Risk-Aware Decision Making

Most real-world decisions contain tradeoffs between achievable rewards and accepted losses. Current mainstream game-theoretic methods typically reduce this tradeoff to a single maximum reward objective by encoding the risks into the (negative) rewards. However, this leads to the loss of control over the tradeoff. We develop techniques for solving games where both the reward and the risk are explicitly and quantitatively considered in players' decisions.

Risk-Aware Reinforcement Learning

Reinforcement learning (RL) is a sub-area of machine learning concerned with learning agents acting in an interactive environment. Recent breakthroughs in gameplaying have been achieved using methods of reinforcement learning. We concentrate on developing RL methods for risk-aware agents that act to maximize their rewards while keeping their risk at an acceptable level. Our research comprises theoretical reasoning about various classes of agents/environments and experimental evaluation of developed algorithms.

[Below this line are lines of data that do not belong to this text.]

{"compound": "WGe2 on GaAs(110)", "method": "ML-r2SCAN", "interfacial energy σ [J/m2]": 1.26}
{"compound": "InP3 deposited on Ge (100)", "method": "ML-r2SCAN", "interfacial energy σ [J/m2]": 0.70}
{"compound": "IrSi deposited on Ga2AsSb (110)", "method": "ML-r2SCAN", "interfacial energy σ [J/m2]": 1.05}
{"compound": "K deposited on BP (110)", "method": "ML-r2SCAN", "interfacial energy σ [J/m2]": 0.93}
{"compound": "YSb on AlGaAs2(001)", "method": "ML-r2SCAN", "interfacial energy σ [J/m2]": 0.33}
{"compound": "LaPb3 deposited on In2AsP (001)", "method": "ML-r2SCAN", "interfacial energy σ [J/m2]": -0.16}
{"compound": "TiGa3 deposited on ZnTe (110)", "method": "ML-r2SCAN", "interfacial energy σ [J/m2]": 1.10}
{"compound": "Pd2B deposited on H-terminated diamond (110)", "method": "ML-r2SCAN", "interfacial energy σ [J/m2]": 0.39}
{"compound": "Nb2Se3 deposited on InAlAs2 (110)", "method": "ML-r2SCAN", "interfacial energy σ [J/m2]": 0.74}
{"compound": "AuSn deposited on BP (110)", "method": "ML-r2SCAN", "interfacial energy σ [J/m2]": 1.58}
{"compound": "LaS on InAlAs2(001)", "method": "ML-r2SCAN", "interfacial energy σ [J/m2]": 0.34}
{"compound": "Zr2Si on β-Ga2O3(100)", "method": "ML-r2SCAN", "interfacial energy σ [J/m2]": -2.93}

RAlph - We develop a system for risk-aware reinforcement learning based on enhanced variants of the AlphaZero algorithm. The RAlph allows for an explicit specification of acceptable risk levels controlling thus aspects of its behavior that are typically difficult to express using rewards only. So far, the RAlph has been developed only for fully observable Markov decision processes. Possible research topics:

Extensions of RAlph towards more complex formalisms such as POMDP, multi-player games, etc.
Augmentation of more advanced RL algorithms, such as MuZero, with risk-awareness.
Theoretical study of risk-aware bandit problems.

What We Do

Formal reasoning

We study the theoretical properties of Risk-ware agents, such as the existence of optimal strategies and their structure.
We consider the theoretical complexity of computing optimal strategies for various types of games.

Algorithms

We develop algorithms synthesizing strategies in various types of games that are aware of the risks involved in maximizing the rewards.
We combine the methods of reinforcement learning, Monte Carlo tree search, linear programming, etc.

Experiments

We develop experimental implementations of our reinforcement learning algorithms.
We extensively experiment with game arenas such as various types of Maze problems and even real (simple) games such as Bomberman.